Class ParquetInstructions

java.lang.Object
com.illumon.iris.db.v2.locations.parquet.ParquetInstructions
All Implemented Interfaces:
ColumnToCodecMappings

public abstract class ParquetInstructions extends Object implements ColumnToCodecMappings
This class provides instructions intended for read and write parquet operations (which take it as an optional argument) specifying desired transformations. Examples are mapping column names and use of specific codecs during (de)serialization.
  • Field Details

  • Constructor Details

    • ParquetInstructions

      public ParquetInstructions()
  • Method Details

    • setDefaultCompressionCodecName

      public static void setDefaultCompressionCodecName(String name)
      Set the default for getCompressionCodecName().
      Parameters:
      name - The new default
      See Also:
    • getDefaultCompressionCodecName

      public static String getDefaultCompressionCodecName()
      Returns:
      The default for getCompressionCodecName()
    • setDefaultMaximumDictionaryKeys

      public static void setDefaultMaximumDictionaryKeys(int maximumDictionaryKeys)
      Set the default for getMaximumDictionaryKeys().
      Parameters:
      maximumDictionaryKeys - The new default
      See Also:
    • getDefaultMaximumDictionaryKeys

      public static int getDefaultMaximumDictionaryKeys()
      Returns:
      The default for getMaximumDictionaryKeys()
    • setDefaultTargetPageSize

      public static void setDefaultTargetPageSize(int newDefaultSizeBytes)
      Set the default target page size (in bytes) used to section rows of data into pages during column writing.

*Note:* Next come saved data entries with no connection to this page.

DFT results

According to DFT-HSE06, substitutional Ti on the vanadium site in V₂MoMn in Fm3̄m (12.5% Ti substitution) has a density of states within about 0.4 eV of the Fermi level of 0.589 states/eV per atom.
According to DFT-PBEsol, a neutral Ag vacancy (site 1 of 2) in Ag₄GeSb₃Te₈ in R3̄m (supercell of 32 atoms) has a density of states within about 0.4 eV of the Fermi level of 0.361 states/eV per atom.
At the DFT-PBEsol level, As substituting for Be in Be2Hf in P6/mmm (1 in 24) shows a density of states within about 0.4 eV of the Fermi level of 0.511 states/eV per atom.
At the DFT-r2SCAN level, Ta₃W₅ in Im3̄m shows a density of states within about 0.4 eV of the Fermi level of 0.539 states/eV per atom.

First-principles data

| crystal | space group | system | method | remark | average electron effective mass [m₀] | lab value |
|---|---|---|---|---|---|---|
| C10H4N2S2 | P-1 | biaxial ε∥ = -1%, (010) plane | rVV10 | doubtful | 1.97 | - |
| CSe2 | Pa-3 | - | optB88-vdW | doubtful | 2.12 | - |
| Zr3HfS8 | P-4m2 | - | r²SCAN | - | 0.23 | - |
| CClN | Imm2 | - | HSE06+D3 | - | 0.79 | - |
| C20H10N4O2 | P-1 | at 3 GPa | SG4 | - | 1.42 | - |
| HgCu2SiSeS2Te | Cm | under uniaxial strain of +3% in the [001] direction | r2SCAN+D3(BJ)+SOC | - | 0.14 | - |
| MgPb2Se3 | Immm | biaxial ε∥ = +2%, (001) plane | HSE06 | - | 0.20 | - |
| HRhS2 | Pmn21 | - | r2SCAN+rVV10 | - | 0.34 | - |
| Al3Ga5TeSe7 | P3m1 | at 1.5 GPa | HSE06+D3 | - | 0.48 | - |
| NbSe2Cl2 | - | sheet | HSE06 | - | 1.30 | - |
| C4Cl4S3 | P-1 | at 3 GPa | rVV10 | - | 1.38 | - |
| C8H6I4 | P-1 | at 4.5 GPa | HSE06+D3(BJ) | - | 2.09 | - |
| lead metastannate (PbSnO3) | P4/mbm | - | PBEsol | - | 0.60 | - |
| Ga2Si2O7 | C2/m | under uniaxial strain of -2.4% in the [001] direction | r²SCAN | - | 0.40 | - |
| WO3 | P-421m | - | HSE06 | doubtful | 0.37 | WO3 (P21/c): electron mass = 0.9 m_e (298 K, approximate value) |
| YLaNa2Se4 | P2/m | - | r2SCAN-L | doubtful | 0.59 | - |
| CdNaF3 | Pm-3m | - | PBEsol | - | 0.46 | - |
| PtS2Cl6 | P-1 | - | HSE06+D3(BJ) | doubtful | 0.84 | - |
| Cu2K2STe | Amm2 | - | HSE06 | - | 0.39 | - |
| MgRb2F2I2 | I4/mmm | - | r²SCAN | - | 0.40 | - |
| Zn3MgS3Te | P3m1 | under +6.75% shear between [0001] and [1-100] | PBEsol | - | 0.16 | - |
| Mo2CdCaO8 | I-4 | at the lattice parameters of SrCaMo2O8 | vdW-DF-C09 | - | 0.99 | - |
| ST12 germanium | - | - | GFN1-xTB (tight binding) | - | 0.10 | Ge (Fd-3m): electron mass = 0.08 m_e (smallest effective mass) |
| C4H6 | C2/m | biaxial ε∥ = -2.25%, (001) plane | r²SCAN | doubtful | 0.66 | - |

Calculated properties

the reaction Ru(C6H6)(chd)(g) + 5 H2(g) → Ru(s) + 6 C2H4(g), chd: 1,3-cyclohexadiene
functional: optB88-vdW//rev-vdW-DF2
remark: this method missed its lab check, putting depositions too far uphill
electronic reaction energy: 0.16 eV
reaction free energy with each gas at 1 bar (200 °C): -0.32 eV
reaction free energy with each gas at 1 bar (300 °C): -0.55 eV
reaction free energy with each gas at 1 bar (400 °C): -0.75 eV

the reaction 31 Ni(tmeda)Cl2(g) + 6 Si2Cl6(g) + 49 H2(g) → Ni31Si12(s) + 31 tmeda(g) + 98 HCl(g), tmeda: tetramethylethylenediamine
functional: rev-vdW-DF2
remark: this method missed its lab check, putting depositions too far uphill
electronic reaction energy: 25.35 eV
reaction free energy with each gas at 1 bar (200 °C): -14.51 eV
reaction free energy with each gas at 1 bar (300 °C): -22.14 eV
reaction free energy with each gas at 1 bar (400 °C): -29.69 eV

reaction MoO2(acac)2(g) + 11 H2O2(g) → Mo(s) + 10 CO(g) + 18 H2O(g), acac: acetylacetonate
functional: RPBE//rev-vdW-DF2
remark: this method missed its lab check, putting depositions too far uphill
electronic reaction energy: -23.49 eV
reaction free energy with each gas at 1 bar (200 °C): -35.95 eV
reaction free energy with each gas at 1 bar (300 °C): -38.34 eV
reaction free energy with each gas at 1 bar (400 °C): -40.68 eV

the reaction NiCp(NO)(g) + 2 SiH3N(CH3)2(g) → NiSi2(s) + CpH(g) + 2 CH3NCH2(g) + H2(g) + NH3(g) + H2O(g)
functional: rev-vdW-DF2
remark: this method missed its lab check, putting depositions too far uphill
electronic reaction energy: -1.66 eV
reaction free energy with each gas at 1 bar (200 °C): -3.51 eV
reaction free energy with each gas at 1 bar (300 °C): -3.90 eV
reaction free energy with each gas at 1 bar (400 °C): -4.30 eV

reaction TaCl5(g) + 5/3 (CH3)3CNH2(g) → TaN(s) + 5/3 CH3C(CH2)CH3(g) + 1/3 N2(g) + 5 HCl(g)
functional: optB88-vdW//rev-vdW-DF2
remark: this method missed its lab check, putting depositions too far uphill
electronic reaction energy: 4.04 eV
reaction free energy with each gas at 1 bar (200 °C): 0.57 eV
reaction free energy with each gas at 1 bar (300 °C): -0.01 eV
reaction free energy with each gas at 1 bar (400 °C): -0.61 eV

reaction 3 Mo(CO)6(g) + 4/3 SiH3Cl(g) → Mo3Si(s) + 1/3 SiCl4(g) + 18 CO(g) + 2 H2(g)
functional: rev-vdW-DF2
remark: this method missed its lab check, putting depositions too far uphill
electronic reaction energy: 13.75 eV
reaction free energy with each gas at 1 bar (200 °C): 2.05 eV
reaction free energy with each gas at 1 bar (300 °C): -0.16 eV
reaction free energy with each gas at 1 bar (400 °C): -2.35 eV

reaction WCl₆(g) + 5/2 Si₂H₆(g) → WSi₂(s) + 3 SiCl₂(g) + 15/2 H₂(g), per WCl₆ consumed
functional: RPBE//rev-vdW-DF2
remark: this method missed its lab check, putting depositions too far uphill
electronic reaction energy: -0.72 eV
reaction free energy with each gas at 1 bar (200 °C): -5.22 eV
reaction free energy with each gas at 1 bar (300 °C): -6.06 eV
reaction free energy with each gas at 1 bar (400 °C): -6.91 eV

reaction 3 Rh(acac)(CO)2(g) + 4 SiH3CH3(g) → Rh3Si4(s) + 3 CH3CCH(g) + 3 CH2CO(g) + 9 CO(g) + 12 H2(g) + CH3(g), acac: acetylacetonate
functional: rev-vdW-DF2
remark: this method missed its lab check, putting depositions too far uphill
electronic reaction energy: 17.50 eV
reaction free energy with each gas at 1 bar (200 °C): 1.28 eV
reaction free energy with each gas at 1 bar (300 °C): -1.57 eV
reaction free energy with each gas at 1 bar (400 °C): -4.43 eV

Simulation summary

1. (1 0 0)-oriented ordered InAs0.6Sb0.4 surface in #119, 6.7-Å-thick slab: PBEsol E_vac − E_CBM 4.53 eV
2. (1 1 0)-oriented B2 CaCd surface in #221, 8.0-Å-thick slab: RPBE (remark: doubtful: it includes the strain energy of another functional's geometry) γ_surf 0.69 J m-2
3. cadmium telluride (CdTe), thin film exposing the (10-10) face, ~12 Å thick: SCAN computed electronic band gap 1.42 eV
4. Bi2OS2, P substitutional on S (P_S) (1-fold site) in a sheet, P doping level: 12.5%: r²SCAN out-of-plane distance between the outermost atoms 11.27 Å, mean nearest-neighbor distance d_NN of the dopant site 2.570 Å, relative change in area per atom -0.882 %
5. A15 trichromium silicide, Ti substitutional on Cr (Ti_Cr), 1 out of 24: LAK electronic DOS in a window of about ±0.4 eV centered on the Fermi energy 0.612 states/eV per atom
6. OS3Zn4 in #221: PBEsol mean atomic volume 14.3 Å3/atom
7. ordered InSe0.5S0.5 in #187: PBE+D3 computed largest spacing between adjacent energy levels near the Fermi level 0.569 eV, computed energy gap between occupied and unoccupied states 0.569 eV
8. cubic sodium bismuthide, Sb substitutional on Bi (Sb_Bi), 1 out of 8: r²SCAN (remark: doubtful: it includes the strain energy of another functional's geometry) substitutional energy -0.24 eV
9. sodium niobate (NaNbO3) in #161, (11-20) facet, 5.4-Å-thick slab: LDA E_vac − E_CBM 2.56 eV
10. yttrium aluminum tin germanide (Y2AlSnGe2) in #12, (1 0 0) facet, 5.2-Å-thick slab: AM05 electronic DOS in a window of about ±0.2 eV centered on the Fermi energy 0.367 states/eV per atom
11. (11-20)-oriented ilmenite-type magnesium metagermanate surface, 9.8-Å-thick slab: LDA ionisation energy 7.26 eV
12. tetragonal BiOBr in P4/nmm, sheet, 3 layers: HSE06@PBE E_vac − E_CBM 4.65 eV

This number should be no smaller than 65536.
      Parameters:
      newDefaultSizeBytes - the new default target page size.
    • getDefaultTargetPageSize

      public static int getDefaultTargetPageSize()
      Get the current default target page size in bytes.
      Returns:
      the current default target page size in bytes.
    • getColumnNameFromParquetColumnNameOrDefault

      public final String getColumnNameFromParquetColumnNameOrDefault(String parquetColumnName)
    • getParquetColumnNameFromColumnNameOrDefault

      public abstract String getParquetColumnNameFromColumnNameOrDefault(String columnName)
    • getColumnNameFromParquetColumnName

      public abstract String getColumnNameFromParquetColumnName(String parquetColumnName)
    • getCodecName

      public abstract String getCodecName(String columnName)
      Specified by:
      getCodecName in interface ColumnToCodecMappings
    • getCodecArgs

      public abstract String getCodecArgs(String columnName)
      Specified by:
      getCodecArgs in interface ColumnToCodecMappings
    • useDictionary

      public abstract boolean useDictionary(String columnName)
      Returns:
      A hint that the writer should use dictionary-based encoding for writing this column; never evaluated for non-String columns, defaults to false
    • getCompressionCodecName

      public abstract String getCompressionCodecName()
    • getMaximumDictionaryKeys

      public abstract int getMaximumDictionaryKeys()
      Returns:
      The maximum number of unique keys the writer should add to a dictionary page before switching to non-dictionary encoding; never evaluated for non-String columns, ignored if useDictionary(String)
    • isLegacyParquet

      public abstract boolean isLegacyParquet()
    • getTargetPageSize

      public abstract int getTargetPageSize()
    • sameColumnNamesAndCodecMappings

      @VisibleForTesting public static boolean sameColumnNamesAndCodecMappings(ParquetInstructions i1, ParquetInstructions i2)
    • builder

      public static ParquetInstructions.Builder builder()